The National Conference of State Legislatures has just released a report saying that higher education is in urgent need of reform. Here is the press release

Some of the recommendations are unexceptionable, such as spend dollars more productively, help bright kids get into college earlier, and pay attention to the needs of adult learners.

On the other hand, some of the recommendations reflect the conventional wisdom that more higher education is necessarily better. It admonishes states to identify “leaks in the student pipeline” so that more will finish college. The trouble, as I have argued many times, is that we are already overselling higher education. We lure large numbers of academically indifferent kids into college, take their money for several years, then pat them on the head and hand them a degree. Many have learned little that’s of any benefit and in a job market that’s glutted with similar graduates end up doing work that most kids in high school could be trained to do. The supposed need to put more Americans through college just because some other nations are “outperforming” us is entirely unpersuasive.

Similarly, the report says that legislators need to find ways to reduce student borrowing. It points to the increasing average student debt level and claims that legislators “must find a way to reduce this drain on the state economy.” This makes it sound as though paying off borrowed money is a “drain,” but the real drain is in the large state expenditures for higher education that have scant educational value. The problem is not student debt per se, but the extent to which their debts have been unnecessarily inflated because state universities generally don’t get much productivity for the dollar.

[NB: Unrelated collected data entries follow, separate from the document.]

DFT results

formula & symmetry & theory & remark & result & lab value \\
\hline
Mn3O4 & I41/amd & rev-vdW-DF2 & - & spin moment of Mn 3.69 μB & ordered moment 3.25 μB (hausmannite, for Mn, 4.7 K, octahedral B' site) \\
tetragonal dimanganese antimonide & - & HSE06+D3 & D3 may have made this false & spin moment of Mn 4.50 μB & ordered moment 2.1 μB (Cu2Sb type, for Mn, Mn1 site, antiparallel to Mn2) \\
sodium manganese trifluoride & #62 & r2SCAN+D4 & - & spin moment of Mn 4.21 μB & - \\
Cu2MnAl Heusler alloy & #225 & BLYP & - & spin moment of Mn 3.39 μB & ordered moment 4 μB (Heusler, for Mn) \\
half-Heusler MnIrSn & - & RPBE & - & spin moment of Mn 3.64 μB & - \\
pyrite-type manganese disulfide & - & r2SCAN+D4 & - & spin moment of Mn 4.25 μB & ordered moment 5 μB (for Mn, 4.2 K) \\
MnPd & Pm-3m & rVV10 & - & spin moment of Mn 3.71 μB & MnPd (CuAuI type, P4/mmm): ordered moment 4.4 μB (for Mn, 298 K, neutron diffraction) \\
AlB2-type manganese diboride & #191 & LDA & - & spin moment of Mn 1.86 μB & ordered moment 2.6 μB (for Mn, 77 K) \\
manganese(II) bromide & #164 & vdW-DF3-opt2 & - & spin moment of Mn 4.35 μB & ordered moment 5 μB (CdI2 type, for Mn) \\
barium manganite & #186 & PBE+U & - & spin moment of Mn 2.65 μB & BaMnO3 (P63/mmc): ordered moment 1.31 μB (for Mn, 1.7 K, neutron powder diffraction) \\
Heusler Mn2VGa & #225 & GGA-PBE & - & spin moment of Mn 1.40 μB; spin moment of V 0.77 μB & ordered moment -1.28 μB (for Mn, 295 K, neutron diffraction at room temperature), ordered moment 0.71 μB (for V, 295 K, neutron diffraction at room temperature) \\
Mn3Sn & P63/mmc & OFR2 & - & spin moment of Mn 2.36 μB & ordered moment 2.54 μB (single crystal, for Mn, single-crystal neutron diffraction at 300 K) \\
L12 Mn3Ir & Pm-3m & AM05 & - & spin moment of Mn 2.22 μB & ordered moment 2.6 μB (L12 (AuCu3 type), for Mn) \\
pyrite-type manganese ditelluride & - & vdW-DF-cx & - & spin moment of Mn 2.68 μB & ordered moment 5 μB (cubic, for Mn, 4.2 K) \\
manganese tetraboride & #14 & vdW-DF2 & - & spin moment of Mn 0.00 μB & - \\
half-Heusler MnPtSn & F-43m & r2SCAN+rVV10 & - & spin moment of Mn 4.05 μB & ordered moment 3.52 μB (cubic half-Heusler, for Mn, 2 K, powder neutron diffraction) \\
helvine (Be3Mn4Si3O12S) & - & PBE+D3 & D3 may have made this false & spin moment of Mn 3.90 μB & - \\
Sm2Mn3Sb4S12 & #12 & revPBE & 4f moments left out & spin moment of Mn 4.17 μB & - \\
full-Heusler Ru2MnSi & - & optB88-vdW & - & spin moment of Mn 2.94 μB & - \\
CdI2-type manganese(II) iodide & - & revPBE & it relaxed far from the starting structure & spin moment of Mn 4.48 μB & ordered moment 4.6 μB (CdI2 type, for Mn, helimagnetic phase) \\
La4Cu6MnS10 & #2 & rVV10 & - & spin moment of Mn 4.16 μB & - \\
FeB-type MnB & Pnma & LAK & - & spin moment of Mn 2.51 μB & - \\
Heusler Ru2MnGa & - & RPBE & - & spin moment of Mn 2.68 μB & - \\
jacobsite (manganese ferrite) & - & LAK & - & spin moment of Mn 3.85 μB; spin moment of Fe 3.95 μB & ordered moment 4.6 μB (spinel, for Mn, 4.2 K, tetrahedral A site, neutron diffraction), ordered moment 4.6 μB (spinel, for Fe, 4.2 K, octahedral B-site average, about 90% Fe, rest Mn, neutron diffraction) \\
{"formula": "AgIn8", "sg": "I4/mmm", "case": "at 6 GPa", "xc": "r2SCAN meta-GGA", "volume change [%]": -9.604}
{"formula": "MoN2Nb", "sg": "R-3m", "case": "P = 3 GPa", "xc": "r2SCAN meta-GGA", "volume change [%]": -0.887}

Simulation summary

[HSE06] beta-Si3N4, iron interstitial defect, charge -2, spin 1, about Cs symmetry, nucleus: N with 3 Si at 1.75 to 1.79 Å, 2.45 Å from the atom with the most spin: principal ¹⁴N hyperfine value (smallest in size) = 1.46 MHz, principal ¹⁴N hyperfine value (middle in size) = 1.49 MHz, principal ¹⁴N hyperfine value (largest in size) = 3.20 MHz, core-polarization part of the isotropic ¹⁴N hyperfine coupling = -0.12 MHz
[HSE06] wurtzite AlN, aluminum-site vacancy, charge 0, spin 3/2, about C3v symmetry, nucleus: N with 4 Al at 1.88 to 1.91 Å, 5.04 Å from the atom with the most spin, mean of 3 alike: principal ¹⁴N hyperfine value (smallest in size) = 0.22 MHz, principal ¹⁴N hyperfine value (middle in size) = 0.23 MHz, principal ¹⁴N hyperfine value (largest in size) = 1.73 MHz, core-polarization part of the isotropic ¹⁴N hyperfine coupling = -0.45 MHz
[HSE06] wurtzite GaN [P63mc], boron at the gallium position next to a gallium-site vacancy, charge -1, spin 1, about C1 symmetry, nucleus: N with 3 Ga at 1.92 to 1.93 Å, 3.63 Å from the atom with the most spin: principal ¹⁴N hyperfine value (smallest in size) = -0.43 MHz, principal ¹⁴N hyperfine value (middle in size) = -0.59 MHz, principal ¹⁴N hyperfine value (largest in size) = 56.9 MHz, core-polarization part of the isotropic ¹⁴N hyperfine coupling = -19.5 MHz
[HSE06] h-BN, boron-site vacancy next to a hydrogen interstitial defect, at the measured lattice, charge 0, spin 1, about C2v symmetry, nucleus: N with 1 H at 1.02 Å and 2 B at 1.42 Å, 2.76 Å from the atom with the most spin: principal ¹⁴N hyperfine value (smallest in size) = 4.37 MHz, principal ¹⁴N hyperfine value (middle in size) = 4.57 MHz, principal ¹⁴N hyperfine value (largest in size) = 11.0 MHz, core-polarization part of the isotropic ¹⁴N hyperfine coupling = -2.06 MHz
[HSE06] Si2N2O [Cmc21], silicon-site vacancy, charge -1, spin 1/2, about C1 symmetry, nucleus: N with 2 Si at 1.71 Å, with the most spin (remark: this charge is never the stable one): principal ¹⁴N hyperfine value (smallest in size) = -12.0 MHz, principal ¹⁴N hyperfine value (middle in size) = -12.7 MHz, principal ¹⁴N hyperfine value (largest in size) = 105 MHz, core-polarization part of the isotropic ¹⁴N hyperfine coupling = -38.6 MHz
[HSE06] diamond cubic Si, substitutional tin dopant next to a nitrogen interstitial defect, charge 0, spin 1/2, about Cs symmetry, nucleus: N with 3 Si at 1.73 to 1.76 Å, part of the defect, 1.73 Å from the atom with the most spin (remark: sensitive to the k-mesh): principal ¹⁴N hyperfine value (smallest in size) = 0.22 MHz, principal ¹⁴N hyperfine value (middle in size) = 0.37 MHz, principal ¹⁴N hyperfine value (largest in size) = 2.18 MHz, core-polarization part of the isotropic ¹⁴N hyperfine coupling = -0.29 MHz
[HSE06] m-HfO2, nitrogen interstitial defect next to a nitrogen interstitial defect, charge +1, spin 1/2, about C1 symmetry, nucleus: N with 1 N at 1.31 Å, 1 O at 1.38 Å and 3 Hf at 2.12 to 2.87 Å, part of the defect and with the most spin (remark: this charge is never the stable one): principal ¹⁴N hyperfine value (smallest in size) = 41.2 MHz, principal ¹⁴N hyperfine value (middle in size) = 42.7 MHz, principal ¹⁴N hyperfine value (largest in size) = 111 MHz, core-polarization part of the isotropic ¹⁴N hyperfine coupling = -21.0 MHz
[HSE06] alpha-quartz SiO2 [P3221], Al on Si's site next to N on O's site, charge 0, spin 1, about C1 symmetry, nucleus: N with 1 Si at 1.77 Å and 1 Al at 1.93 Å, part of the defect and with the most spin: principal ¹⁴N hyperfine value (smallest in size) = -21.8 MHz, principal ¹⁴N hyperfine value (middle in size) = 43.8 MHz, principal ¹⁴N hyperfine value (largest in size) = 44.7 MHz, core-polarization part of the isotropic ¹⁴N hyperfine coupling = -43.2 MHz
[HSE06] InGaZnO4 [P2/m], N on O's site next to Si on Ga's site, Ga and Zn ordered in rows, charge +1, spin 1/2, on the O site with 2 Ga and 2 Zn at a mean 2.03 Å, about C1 symmetry, nucleus: N with 1 Si at 1.76 Å, 1 Ga at 1.99 Å and 1 Zn at 2.04 Å, part of the defect and with the most spin: principal ¹⁴N hyperfine value (smallest in size) = -5.45 MHz, principal ¹⁴N hyperfine value (middle in size) = -6.26 MHz, principal ¹⁴N hyperfine value (largest in size) = 112 MHz, core-polarization part of the isotropic ¹⁴N hyperfine coupling = -39.7 MHz
[HSE06] rutile GeO2, nitrogen at the oxygen position next to an oxygen-site vacancy, charge +2, spin 1/2, about C2v symmetry, nucleus: N with 3 Ge at 1.86 to 2.11 Å, part of the defect and with the most spin: principal ¹⁴N hyperfine value (smallest in size) = -5.82 MHz, principal ¹⁴N hyperfine value (middle in size) = -6.69 MHz, principal ¹⁴N hyperfine value (largest in size) = 123 MHz, core-polarization part of the isotropic ¹⁴N hyperfine coupling = -44.7 MHz
[HSE06] diamond-cubic Ge [Fd-3m], substitutional nitrogen dopant, at the measured lattice, charge 0, spin 1/2, about C3v symmetry, nucleus: N with 4 Ge at 2.10 to 2.13 Å, part of the defect, 2.12 Å from the atom with the most spin (remark: probably depends on the cell's size; sensitive to the k-mesh): principal ¹⁴N hyperfine value (smallest in size) = 193 MHz, principal ¹⁴N hyperfine value (middle in size) = 193 MHz, principal ¹⁴N hyperfine value (largest in size) = 195 MHz, core-polarization part of the isotropic ¹⁴N hyperfine coupling = 5.72 MHz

Calculated properties

Ba3Ca2SnS6 (C2, #5) by PBEsol -> elastic Debye temperature 280.8 K
RbKZnO2 (I4mm, #107) by PBEsol -> elastic Debye temperature 234.5 K
TiMo2Cr (P4/mmm) by HSE06 -> elastic Debye temperature 448.0 K
Sc2B3C (Imm2) by PBEsol -> elastic Debye temperature 1158 K
NbRhCo2 (P4/mmm) by PBEsol -> elastic Debye temperature 540.9 K
Sc2AlN3 (Immm, #71) by r2SCAN -> elastic Debye temperature 936.5 K
Re3FeB4 (Pm, #6) by PET-OMat-S (machine-learned potential) -> elastic Debye temperature 466.9 K
LaSc3Se4O4 (C2, #5) by PBEsol -> elastic Debye temperature 334.0 K
BaPb3Se4 (Cmmm, #65) by LDA -> elastic Debye temperature 202.2 K
CsKTe (P4_2/mmc, #131) by PBEsol -> elastic Debye temperature 103.3 K
Ge3Si2C (P3m1, #156) by PBEsol -> elastic Debye temperature 457.0 K
CdPbPAs (R3m, #160) by PBEsol -> elastic Debye temperature 184.6 K
ZnIn2Se4 (P-42m) by vdW-DF3-opt1 -> elastic Debye temperature 214.8 K
SrIn2Se4 (I422, #97) by BEEF-vdW -> elastic Debye temperature 178.4 K
Mg2RuIn3 (R-3m, #166) by HSE06 -> elastic Debye temperature 280.7 K
Al7P2Sb5 (R3m, #160) by PBEsol -> elastic Debye temperature 319.8 K
ordered Cs0.25K0.25Rb0.5MgP (I4mm, #107) by HSE06 -> elastic Debye temperature 280.0 K
BaMgPH (P6_3mc, #186) by PBEsol -> elastic Debye temperature 344.6 K
V5Ga (Cmmm, #65) by HSE06 -> elastic Debye temperature 476.2 K
NaGeNO (Pmmn, #59) by HSE06 -> elastic Debye temperature 660.6 K
ordered InP0.25As0.75 (Pm, #6) by PET-OMAD-S (machine-learned potential) -> elastic Debye temperature 239.9 K
Zr2InZn (P4/mmm, #123) by HSE06 -> elastic Debye temperature 276.6 K
Ba4N2FCl (R-3m, #166) by PBEsol -> elastic Debye temperature 232.6 K
CaInSeS (R3m) by PBEsol -> elastic Debye temperature 274.9 K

Finally, the report encourages states to “ensure that students graduate.” The trouble is that many students figure out while in college (usually in the first year) that it just isn’t the best option for them. Some realize that, despite all the “you’ve got to get a degree” talk they’ve heard, spending four or more years doing school stuff will make them miserable and do little to enhance their employability. For people like that, dropping out is the correcting of a mistake.